Decomposition of Polysymmetric Functions and Stack Partitions
David Martinez
TL;DR
This work extends the theory of polysymmetric functions by introducing stack partitions and a new signed homogeneous basis $\{H^+_\tau\}$, establishing explicit expansions among the non-tensor bases $\{H_\tau\}, \{E^+_\tau\}, \{E_\tau\}, \{P_\tau\}$, and the new basis $\{H^+_\tau\}$. It provides a novel combinatorial matrix-counting interpretation for products of monomial polysymmetric functions and derives Pieri-type and transition formulas that relate all bases via generating functions and determinantal identities, with the involution $\Omega$ linking dual bases.
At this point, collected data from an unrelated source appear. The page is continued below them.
Surrogate-model predictions

CoSi(110) on top of ErMg(110) was studied in surrogate r2SCAN+rVV10, where its separation work equals 3.13 J/m^2.
Within surrogate r2SCAN+rVV10, LaPb3(100) on top of Mo2GaC(0001) is found to have a separation work of 2.92 J/m^2.
Within surrogate r2SCAN+rVV10, Fm-3m Cu(110) on P63/mmc Ru(10-10) is found to have a separation work of 3.77 J/m^2.
Within surrogate r2SCAN+rVV10, R-3m Y2C(0001) on R-3m Sr2NBr(10-14) (remark: this method failed a lab check: work of separation) is found to have a separation work of 0.53 J/m^2.
Mo3Ga(111) on top of MoSe2(0001) was studied in surrogate r2SCAN+rVV10 (remark: this method failed a lab check: work of separation), where its separation work equals 1.34 J/m^2.
Within surrogate r2SCAN+rVV10, In(001) on top of AgCd2GaS4(010) (remark: this method failed a lab check: work of separation) is found to have a separation work of 0.61 J/m^2.
Within surrogate r2SCAN+rVV10, Rb2Se(110) on top of CdSnP2(110) is found to have a separation work of 0.71 J/m^2.
Within surrogate r2SCAN+rVV10, PdSb2(100) on top of Nb2B3(010) is found to have a separation work of 2.68 J/m^2.
P63/mmc Be(0001) on I4/mmm K2HgO2(001) was studied in surrogate r2SCAN+rVV10 (remark: this method failed a lab check: work of separation), where its separation work equals 0.56 J/m^2.
BaNb2O6(010) on top of GaSb(110) was studied in surrogate r2SCAN+rVV10, where its separation work equals 0.67 J/m^2.
PtGe2(101) on top of BaHCl(001) was studied in surrogate r2SCAN+rVV10 (remark: this method failed a lab check: work of separation), where its separation work equals 0.58 J/m^2.
the Cr(110)/AlF3(10−10) (rhombohedral trifluoride structure) interface was studied in surrogate r2SCAN+rVV10 (remark: this method failed a lab check: a work of adhesion's change between two substrates), where its ideal work of separation (W_sep) equals 0.92 J/m^2.
Within surrogate r2SCAN+rVV10, P63/mmc Ti2GaN(0001) on Fd-3m YPt2(111) is found to have a separation work of 4.83 J/m^2.
Within surrogate r2SCAN+rVV10, Nb2C(100) on top of TiSi(110) is found to have a separation work of 3.5 J/m^2.
Within surrogate r2SCAN+rVV10, Fm-3m ScB12(110) on R-3c LaAlO3(11-20) (remark: this method failed a lab check: work of separation) is found to have a separation work of 2.5 J/m^2.
Within surrogate r2SCAN+rVV10, YPd3(111) on top of Sc2C(0001) is found to have a separation work of 3.12 J/m^2.
Within surrogate r2SCAN+rVV10, Ti5Al2C3(0001) on top of Na2PtO2(011) (remark: this method failed a lab check: work of separation) is found to have a separation work of 1.92 J/m^2.
Pmmn TaNi3(001) on P6/mmm ThNi2(10-11) was studied in surrogate r2SCAN+rVV10, where its separation work equals 3.68 J/m^2.
Within surrogate r2SCAN+rVV10, R3c ZnSnO3(11-20) on P-43m Cu3NbS4(110) is found to have a separation work of 1.01 J/m^2.
Within surrogate r2SCAN+rVV10, NbRu(101) on top of AlTi4N3(0001) is found to have a separation work of 4.91 J/m^2.
NiAl(110) on top of Sr2In2O5(100) was studied in surrogate r2SCAN+rVV10 (remark: this method failed a lab check: work of separation), where its separation work equals 2.42 J/m^2.
Within surrogate r2SCAN+rVV10, P63/mmc Zn(0001) on Pm-3m MgPd(111) is found to have a separation work of 2.6 J/m^2.
Within surrogate r2SCAN+rVV10, Ag2F(10-10) on top of ZnSe(110) (remark: this method failed a lab check: work of separation) is found to have a separation work of 1.15 J/m^2.
Within surrogate r2SCAN+rVV10, monoclinic MoO2(10-1) on top of Ba2ZrO4(110) (remark: this method failed a lab check: work of separation) is found to have a separation work of 1.56 J/m^2.
Immm CsS(010) on P212121 Ag2SiO3(010) was studied in surrogate r2SCAN+rVV10, where its separation work equals 0.99 J/m^2.
Within surrogate r2SCAN+rVV10, RbGeI3(100) on top of CaO2(001) is found to have a separation work of 0.23 J/m^2.
the Re(0001)/LiCl(001) (rock salt structure) interface was studied in surrogate r2SCAN+rVV10 (remark: this method failed a lab check: a work of adhesion's change between two substrates), where its ideal work of separation (W_sep) equals 0.34 J/m^2.
CoPt(100) on top of VP(10-10) was studied in surrogate r2SCAN+rVV10, where its separation work equals 3.32 J/m^2.
Fd-3m MgCu2(111) on Pmn21 AgCd2GaS4(010) was studied in surrogate r2SCAN+rVV10 (remark: this method failed a lab check: work of separation), where its separation work equals 1.32 J/m^2.
Within surrogate r2SCAN+rVV10, HgIn(01-12) on top of ZrC(100) is found to have a separation work of 1.43 J/m^2.
Within surrogate r2SCAN+rVV10, NiMnSb(111) on top of Ti3Se4(10-10) is found to have a separation work of 1.69 J/m^2.
P63/mmc Ru(10-11) on Pm-3m ScAl3(111) was studied in surrogate r2SCAN+rVV10, where its separation work equals 4.76 J/m^2.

Estimates for ideal, clean interfaces

We ran ML-r2SCAN+rVV10 on Cu(111) (Fm-3m)/Ba3SnO(111) (Pm-3m) and found that its work of separation (WoS) is 1.93 J/m².

When P63/mmc PtSb(10-10) on Fm-3m Ni(111) is calculated with ML-r2SCAN+rVV10, the work of separation (WoS) is 2.4 J/m².

We ran ML-r2SCAN+rVV10 on Ni3N(11-21) (P6322)/NaCl(100) (Fm-3m) (remark: this method failed a lab check: work of separation) and found that its work of separation (WoS) is 0.51 J/m².

We ran ML-r2SCAN+rVV10 on V2AlC(10-10) (P63/mmc)/ZrCl2(0001) (R3m) (remark: this method failed a lab check: work of separation) and found that its work of separation (WoS) is 0.16 J/m².

We ran ML-r2SCAN+rVV10 on olivine-structured BeAl2O4(100) covered by Al(001) (remark: this method failed a lab check: a work of adhesion's change between two substrates) and found that its interfacial cleavage energy is 1.65 J/m².

When P4/mmm FePd(101) on P-6m2 ZrTe(10-10) is calculated with ML-r2SCAN+rVV10, the work of separation (WoS) is 1.38 J/m².

When ScSi(010) (Cmcm)/CoAl(110) (Pm-3m) is calculated with ML-r2SCAN+rVV10, the work of separation (WoS) is 2.78 J/m².

We ran ML-r2SCAN+rVV10 on Sn(101) (I41/amd)/LaInO3(110) (Pnma) (remark: this method failed a lab check: work of separation) and found that its work of separation (WoS) is 0.95 J/m².

When CoPt(100) (P4/mmm)/Gd3NbO7(100) (Cmcm) is calculated with ML-r2SCAN+rVV10 (remark: this method failed a lab check: work of separation), the work of separation (WoS) is 1.8 J/m².

We ran ML-r2SCAN+rVV10 on InBO3(10-14) (R-3c)/ZnTiO3(10-14) (R-3) and found that its work of separation (WoS) is 1.48 J/m².

We ran ML-r2SCAN+rVV10 on Pb(001) on TaN-ended Ta2N(11−21) (ε-Fe2N structure) (remark: this method has passed no lab check, and failed one on pairs that react) and found that its interfacial cleavage energy is 1.87 J/m².

When Sr4As2O(001) (I4/mmm)/Ca3PN(100) (Pm-3m) is calculated with ML-r2SCAN+rVV10, the work of separation (WoS) is 0.94 J/m².

We ran ML-r2SCAN+rVV10 on NbGa3(101) (I4/mmm)/YAlO3(110) (Pnma) (remark: this method failed a lab check: work of separation) and found that its work of separation (WoS) is 1.06 J/m².

When Ni3C(01-12) (R-3c)/KBr(110) (Fm-3m) is calculated with ML-r2SCAN+rVV10 (remark: this method failed a lab check: work of separation), the work of separation (WoS) is 0.8 J/m².

When PtSn(10-10) (P63/mmc)/Ru2Si(100) (Pnma) is calculated with ML-r2SCAN+rVV10, the work of separation (WoS) is 2.93 J/m².

When SrBi2Ta2O9(100) (Cmc21)/PbI2(0001) (P63mc) is calculated with ML-r2SCAN+rVV10, the work of separation (WoS) is 0.26 J/m².

When Ca-terminated orthorhombic perovskite-structured CaTiO3(010) covered by Cu(111) is calculated with ML-r2SCAN+rVV10 (remark: this method failed a lab check: a work of adhesion's change between two substrates), the interfacial cleavage energy is 0.89 J/m².

We ran ML-r2SCAN+rVV10 on Pm-3m TbMg(100) on P63/mcm Hf5Ge3(10-10) and found that its work of separation (WoS) is 2.93 J/m².

We ran ML-r2SCAN+rVV10 on Cr(111) (Im-3m)/V6Si5(110) (Ibam) and found that its work of separation (WoS) is 4.11 J/m².

When Nb6C5(021) (C2/m)/NbSe2(0001) (P63/mmc) is calculated with ML-r2SCAN+rVV10, the work of separation (WoS) is 1.61 J/m².

When HfSe3(001) (P21/m)/BaSrTi2O6(110) (I4mm) [perovskite (100)] is calculated with ML-r2SCAN+rVV10, the work of separation (WoS) is 0.49 J/m².

When Pm-3m LaPd3(100) on P21/m ZrSe3(001) is calculated with ML-r2SCAN+rVV10 (remark: this method failed a lab check: work of separation), the work of separation (WoS) is 1.62 J/m².

When P63/mmc Re(0001) on P4/nmm InBi(102) is calculated with ML-r2SCAN+rVV10, the work of separation (WoS) is 2.28 J/m².

We ran ML-r2SCAN+rVV10 on Ta-terminated TaN(0001) (tungsten carbide type) covered by Co(0001) (remark: this method has passed no lab check, and failed one on pairs that react) and found that its interfacial cleavage energy is 5.85 J/m².

When NiSi2(110) (Fm-3m)/AgInSe2(101) (I-42d) is calculated with ML-r2SCAN+rVV10 (remark: this method failed a lab check: work of separation), the work of separation (WoS) is 0.92 J/m².

We ran ML-r2SCAN+rVV10 on Fm-3m YH2(111) on Pm-3m TiTc(110) and found that its work of separation (WoS) is 2.49 J/m².

When P21/m ZrTe3(10-1) on F-43m SiGe(110) is calculated with ML-r2SCAN+rVV10 (remark: this method failed a lab check: work of separation), the work of separation (WoS) is 1.39 J/m².

When PdCoO2(01-12) (R-3m)/PrOI(001) (P4/nmm) is calculated with ML-r2SCAN+rVV10 (remark: this method failed a lab check: work of separation), the work of separation (WoS) is 0.33 J/m².

We ran ML-r2SCAN+rVV10 on Co2FeAl(100) (Fm-3m)/ZrN(100) (Fm-3m) and found that its work of separation (WoS) is 2.72 J/m².

We ran ML-r2SCAN+rVV10 on GdGaO3(001) (Pnma)/CaP(10-10) (P-62m) and found that its work of separation (WoS) is 1.75 J/m².

When TaB2(0001) (P6/mmm)/CaCd2Sb2(0001) (P-3m1) is calculated with ML-r2SCAN+rVV10 (remark: this method failed a lab check: work of separation), the work of separation (WoS) is 2.38 J/m².

When PdHg(111) (P4/mmm)/Ti(0001) (P63/mmc) is calculated with ML-r2SCAN+rVV10, the work of separation (WoS) is 3.79 J/m².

The results generalize classical symmetric-function theory to the polysymmetric setting, enabling connections to algebraic geometry through motivic measures and offering concrete tools for base-to-base computations and potential extensions to tableaux-like structures. The paper also poses open questions about inner products, skew shapes, and richer combinatorial models, highlighting directions for future development in the structure of $\mathsf{P\Lambda}$ and its geometric interpretations.
Abstract
Polysymmetric functions, introduced by Asvin G. and Andrew O'Desky, provide a new framework linking combinatorics and algebraic geometry through motivic measures in the Grothendieck ring of varieties. Building on this foundation and the combinatorial results of Khanna and Loehr, we study the non-tensor bases of the polysymmetric algebra, introducing a new basis $\{H^+_τ\}$ and deriving explicit expansions among the families $\{H_τ\}$, $\{E_τ\}$, $\{E^+_τ\}$, $\{P_τ\}$, and $\{H^+_τ\}$, where each basis is indexed by stack partitions (types) that generalize integer partitions by recording both degrees and multiplicities. Using the Pieri-type rule established by Khanna and Loehr for related families, we extend it to the $H^+$ basis, give a combinatorial description of the product of monomial polysymmetric functions, and identify an involution for the $P$ basis.